Dazzler is a talk-show host.

One time, I made a Wonder Man costume out of a tank-top, some fingerless gloves and a red marker. Another time I made out with a chick with short hair who could sing. If only I could do both at once my fantasy would be complete!

Friday, June 24, 2005

Don't hate the player, hate the game.

Don't look so desperate, kid. Girls pick up on that.

Monday, June 20, 2005

New Sex Advice

Reading the Playboy Advisor and watching Strictly Sex with Dr. Drew will do that to you. Me.

And remember what Lou Paget says: "If you do not pay attention to your relationship, someone else will." Smart girl.

Sunday, June 19, 2005

Fashion Do!

Even though I am in obvious need of a shave, haircut, change in wardrobe (that Gold Digger shirt is awesome) and a different beverage (is that a Bartle & Jaymes?!), things appear to be working out okay for me in this photo. It would seem that there is truth in the theory that you can fuck up so badly you end up doing everything right.

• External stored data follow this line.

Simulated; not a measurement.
{"formula": "Hf2InN", "space_group": "P6_3/mmc", "property": "surface energy and work function", "of": {"face": "(0 0 0 1)", "terminations": ["Hf, with N at 1.25 Å beneath it as cut", "In, with Hf at 2.45 Å beneath it as cut"]}, "method": {"name": "r²SCAN on a slab", "program": "dft", "known_error": "In our r²SCAN tests, work functions were 0.2 eV too low on average and up to 0.7 (37 faces of 16 crystals), and five elements' mean surface energies within 21% of measurement; compounds' are untested."}, "notes": ["The surface stress is rough: in our test on one face of a metal, it went from 0.8 to 1.9 N/m with the mesh and the thickness.", "The cut breaks 33.2 Hf–In (3.08 Å) bonds per nm², for the two new faces together.", "The slab's two sides differ, so its energy and stress are their means, and any pair of numbers is in the order of the terminations.", "The slab is bare and stoichiometric. A learned potential (PET-OMat) chose its cut and starting positions, from which r²SCAN relaxed it, with its middle held. A reconstruction may have been missed, and no other thickness was tried.", "The values leave out spin–orbit coupling."], "values": {"mean_surface_energy_J_per_m2": 1.86, "work_function_eV": [4.65, 4.06], "mean_tensile_surface_stress_averaged_over_directions_N_per_m": 1.9, "outer_atoms_move_out_from_slab_middle_A": [{"Hf": -0.03}, {"In": 0.07}]}, "structure": {"cell": {"a": 3.232, "c": 14.799}, "sites": [["Hf", "4f", "1/3", "2/3", 0.5845], ["In", "2c", "1/3", "2/3", 0.25], ["N", "2a", 0, 0, 0]], "relaxed_in": "r²SCAN", "starting_structure": "a calculated one, made by putting other elements into a structure from the Materials Project or the Crystallography Open Database and relaxing it with the learned potential PET-OMat", "slab": {"atoms": 8, "thickness_A": 14.8, "surface_cell": {"a": 3.23, "b": 3.23, "gamma": 120.0}}}, "ground_state": {"method": "r²SCAN", "program": "dft", "energy_above_hull_meV_per_atom": 0, "magnetic_order": "none"}, "run_times": {"this_property": ["The learned potential PET-OMat, first guess at the structure, which DFT may not use (8 atoms): 7 s on 4 vCPUs (Intel Xeon).", "The learned potential PET-OMat, screening and relaxations of candidate slabs, 3 runs (at most 112 atoms): from 17 s (1 face) to 2.5 min (13 faces) on 16 vCPUs, summing to 3.9 min.", "r²SCAN relaxation in a fixed cell, 2 runs (cell with vacuum): 17 s (8 atoms, 144 k-points, 4 steps) and 2.8 min (32 atoms, 36 k-points, 5 steps) on 4 vCPUs.", "r²SCAN relaxation in a fixed cell, 2 runs (cell with vacuum, 6 steps): 2.1 min (32 atoms, 36 k-points) and 3.5 min (64 atoms, 24 k-points) on 16 vCPUs (AMD EPYC).", "r²SCAN single point, 6 runs: from 14 s (8 atoms, 1,445 k-points) to 3.4 min (16 atoms, 816 k-points) on 4 vCPUs, summing to 9.0 min.", "r²SCAN single point, 2 runs (cell with vacuum): 2.0 min (32 atoms, 68 k-points) and 2.9 min (64 atoms, 34 k-points) on 16 vCPUs (AMD EPYC).", "Together these used 4.6 vCPU-hours.", "These runs were for 4 cuts of its faces together."]}}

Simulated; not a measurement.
{"formula": "Ca3Pu2MoN6", "space_group": "C2/m", "property": "band gap", "method": {"name": "HSE06, without phonons or spin–orbit coupling", "program": "dft", "known_error": "We have no test on such magnets, and in our tests on four magnetic dioxides of actinides HSE06 missed the measured gap by 0.3 eV on average."}, "notes": ["Whether the gap is direct is judged in the zone of the magnetic cell, which is twice as large as the crystal's primitive cell and folds its bands.", "HSE06 with spin–orbit coupling isn't set up here for magnets.", "Spin–orbit coupling, which is left out, splits a partly filled f shell, and may change this gap markedly.", "The remaining notes are on the crystal's structure and ground state.", "A partly filled 5f shell has several states in r²SCAN, and a calculation can end in one that is up to 0.1 eV per atom above the lowest, with another gap and another ranking of the magnetic orders. In our tests, r²SCAN's volumes for metals with moments on plutonium ran from 6% too small to 10% too large.", "The ground state's moments on plutonium are the spins alone, without the orbital moments that spin–orbit coupling brings. The real moments on plutonium, and their order, may be quite different, and in many such metals they vanish.", "DFT can miss strong correlation in the 5f bands of plutonium, so the real states at the Fermi level may be quite different.", "r²SCAN can give a metal moments that are too large, or that the real one lacks, and can choose the wrong order."], "caution": "Some of these results are doubtful; see the notes after them.", "values": {"band_gap_eV": 0.79, "gap_type": "indirect", "least_direct_gap_eV": 1.09, "band_gap_with_spin_orbit_eV": null}, "structure": {"cell": {"a": 5.864, "b": 10.103, "c": 5.912, "beta": 108.82}, "sites": [["Ca", "2a", 0, 0, 0], ["Ca", "4g", 0, 0.3372, 0], ["Pu", "4h", 0, 0.1667, 0.5], ["Mo", "2d", 0, 0.5, 0.5], ["N", "4i", 0.2661, 0, 0.716], ["N", "8j", 0.2306, 0.342, 0.7175]], "relaxed_in": "r²SCAN", "starting_structure": "a calculated one from the Alexandria database"}, "ground_state": {"method": "r²SCAN", "program": "dft", "energy_above_hull_meV_per_atom": 74, "band_gap_eV": 0.0, "band_gap_with_spin_orbit_eV": 0.0, "magnetic_order": "antiferromagnetic"}, "notes_on_the_results": {"notes": ["HSE06 can hold up moments and open a false gap in a compound of a 4d or 5d metal that is really a metal, as many ruthenates and molybdates are.", "The structure was relaxed as a metal's, since r²SCAN leaves it no gap.", "The remaining notes are on the crystal's structure and ground state.", "Spin–orbit coupling takes the ground state's density of states at the Fermi level from 0.28 to 0.48 per eV per atom."]}, "run_times": {"this_property": ["HSE06 single point with band energies (24 atoms, 50 k-points, bands at 10 k-points, spin-polarised): 26 min on 16 vCPUs (Intel Xeon).", "HSE06 single point with band energies (24 atoms, 50 k-points, bands at 10 k-points, spin-polarised): 25 min on 32 vCPUs (Intel Xeon).", "PBEsol+U single point, 5 runs (24 atoms, 12 k-points, spin-polarised): 60 s to 5.5 min each on 4 vCPUs (Intel Xeon), summing to 12 min.", "PBEsol+U single point (24 atoms, 12 k-points, spin-polarised): 38 s on 16 vCPUs (AMD EPYC).", "PBEsol+U search for the lowest filling of the orbitals (24 atoms, 12 k-points, spin-polarised, light settings): 7.7 min on 4 vCPUs (Intel Xeon).", "Together these used 22 vCPU-hours."]}}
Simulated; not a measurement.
{"formula": "AuSn2S", "space_group": "R-3m", "property": "optical response and colour of a metal", "method": {"name": "r²SCAN", "program": "dft", "known_error": "In our tests on 21 metals, its reflectance near 633 nm missed the measured one by 4 percentage points in the median, but by 19 to 28 in copper, TiN and AuAl₂, and in an earlier test by 38 in VN."}, "notes": ["The spectrum is that of independent particles, without local fields or spin–orbit coupling. The free electrons' damping isn't calculated, but taken as 0.1 eV. The transitions between bands are smeared by 0.1 eV, and their lifetimes, which would smooth peaks and dips, are left out.", "A reflectance is a flat surface's at normal incidence, and the colour is that of its mirror reflection in daylight. They and ε are means over polarisations. The film is free-standing and has that mean ε, and the sunlight is AM1.5G. The sphere is far smaller than the wavelength, and a value for a range is a mean over photon energy. The dip is the lowest clear local minimum from 390 to 750 nm, and its place is only rough.", "r²SCAN puts the filled d bands of Au too high, so any transitions from them begin too low, in a true metal by some tenths of an eV.", "The lowest plasmon is taken as the first energy at which ε₁ rises through zero with an ε₂ under 2, or under 5 if that zero is sharp. The strongest peak of energy loss can lie far higher. Over 8 eV ε₁ often grazes zero, so the plasmon can be many eV wide, and another zero could have counted. Its energy hasn't been tested against measurement."], "structure": {"cell": {"a": 3.834, "c": 21.564}, "sites": [["Au", "3a", 0, 0, 0], ["Sn", "6c", 0, 0, 0.2509], ["S", "3b", 0, 0, 0.5]], "relaxed_in": "r²SCAN", "starting_structure": "a calculated one from the Alexandria database"}, "values": {"unscreened_plasma_energy_of_free_electrons_eV": 6.32, "least_unscreened_plasma_energy_over_polarisations_eV": 6.17, "polarisation_of_plasmon_and_onset": "none, as they are those of the mean ε", "lowest_plasmon_eV": 11.88, "interband_onset_eV": null, "reflectance_percent": {"450 nm": 69, "550 nm": 64, "633 nm": 65, "650 nm": 65}, "permittivity_at_633_nm": {"ε1": -8.2, "ε2": 27}, "dip_in_reflectance": {"wavelength_nm": 560, "reflectance_percent": 63}, "interband_ε2": {"0.5 eV": 42, "0.75 eV": 39, "1 eV": 41, "1.25 eV": 37, "1.5 eV": 28, "2 eV": 27, "3 eV": 13, "5 eV": 4.9}, "plasmonic_quality_−ε1/ε2_at_633_nm": 0.3, "colour_CIELAB": {"L*": 85, "a*": 0, "b*": -4, "C*": 4}, "sunlight_absorbed_by_an_opaque_piece_percent": 31, "daylight_through_a_10_nm_film_percent": 15, "width_of_hyperbolic_range_eV": 0.0, "absorption_of_a_small_sphere_in_water_um2_per_um3": {"400 to 700 nm": 11, "700 to 1350 nm": 3.9}, "mean_interband_ε2_from_800_to_2500_nm": 38}, "ground_state": {"method": "r²SCAN", "program": "dft", "energy_above_hull_meV_per_atom": 102, "magnetic_order": "none"}, "notes_on_the_results": {"notes": ["The free electrons' plasma energy is 6.32 eV (6.2 across c and 6.6 along c). With the transitions between bands, the lowest plasmon lies at 11.88 eV, where the mean ε₁ rises through zero and ε₂, with the free electrons' part, is 1.3.", "The mean ε₂ of the transitions between bands is already over 1 at 0.3 eV, the lowest energy that is looked at, so no onset is given. A clear window, in which it stays under 1 just above the plasmon, is looked for only where the plasmon lies under 5 eV.", "The absorption of a small sphere of it in water has no strong, clear peak between 0.5 and 5 eV, but rises to 109 μm² per μm³ by 5 eV. The sphere's plasmon needs ε₁ near −3.5 and a small ε₂."]}, "run_times": {"this_property": ["r²SCAN single point with independent-particle optics (4 atoms, 722 k-points, 361-point k-mesh for the optics, 55 bands, k·p interpolation between the k-points): 31 s on 4 vCPUs (AMD EPYC)."]}}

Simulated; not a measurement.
{"formula": "Ta2CrB2", "space_group": "P4/mbm", "property": "surface energy and work function", "of": {"face": "(2 0 1)", "termination": "B, with Ta at 0.18 Å beneath it as cut"}, "method": {"name": "r²SCAN on a slab", "program": "dft", "known_error": "In our r²SCAN tests, work functions were 0.2 eV too low on average and up to 0.7 (37 faces of 16 crystals), and five elements' mean surface energies within 21% of measurement; compounds' are untested."}, "notes": ["The slab has no spin, so any moment that Cr would take up at the face is left out.", "The surface stress is rough: in our test on one face of a metal, it went from 0.8 to 1.9 N/m with the mesh and the thickness.", "The cut breaks 23.2 Ta–B (2.37 to 2.40 Å), 19.3 Ta–Ta (3.03 to 3.22 Å), 15.5 Ta–Cr (2.70 Å) and 7.7 Cr–B (2.39 Å) bonds per nm², for the two new faces together.", "The slab is bare and stoichiometric. A learned potential (PET-OMat) chose its cut and starting positions, from which r²SCAN relaxed it. A reconstruction may have been missed, and no other thickness was tried.", "The values leave out spin–orbit coupling."], "structure": {"cell": {"a": 5.916, "c": 3.223}, "sites": [["Ta", "4g", 0.1808, 0.6808, 0], ["Cr", "2b", 0, 0, 0.5], ["B", "4h", 0.3889, 0.8889, 0.5]], "relaxed_in": "r²SCAN", "starting_structure": "a calculated one from the Materials Project", "slab": {"atoms": 50, "thickness_A": 10.9, "surface_cell": {"a": 5.92, "b": 8.75, "gamma": 90.0}}}, "values": {"surface_energy_J_per_m2": 3.53, "work_function_eV": 4.59, "tensile_surface_stress_averaged_over_directions_N_per_m": 3.1, "outer_atoms_move_out_from_slab_middle_A": {"B": -0.09}}, "ground_state": {"method": "r²SCAN", "program": "dft", "energy_above_hull_meV_per_atom": 0, "magnetic_order": "none"}, "run_times": {"this_property": ["The learned potential PET-OMat, first guess at the structure, which DFT may not use (10 atoms): 11 s on 4 vCPUs (AMD EPYC).", "The learned potential PET-OMat, screening and relaxations of candidate slabs, 3 runs (at most 112 atoms): from 33 s (1 face) to 3.1 min (11 faces) on 16 vCPUs (AMD EPYC), summing to 4.5 min.", "r²SCAN relaxation in a fixed cell, 5 runs (cell with vacuum): from 31 s (30 atoms, 60 k-points, 5 steps) to 1.7 min (60 atoms, 48 k-points, 7 steps) on 16 vCPUs (AMD EPYC), summing to 5.5 min.", "r²SCAN single point, 10 runs: from 13 s (10 atoms, 1,870 k-points) to 66 s (60 atoms, 85 k-points, cell with vacuum) on 16 vCPUs (AMD EPYC), summing to 6.4 min.", "Together these used 4.4 vCPU-hours.", "These runs were for 5 cuts of its faces together."]}}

John doesn't seem all that thrilled about this, but he's having a laugh.

And here I'm wearing another Gold Digger shirt. Also we all appear to be dancing in what can only be the hold of a ship sailing on the high seas.

Sunday, June 05, 2005


Sometimes people wink, but you know what? Not all the time.

Year of Growing Beards Dangerously

If the music says "dance," I say "okay." If Duncan says "jump," I say "there's film in that camera, right?"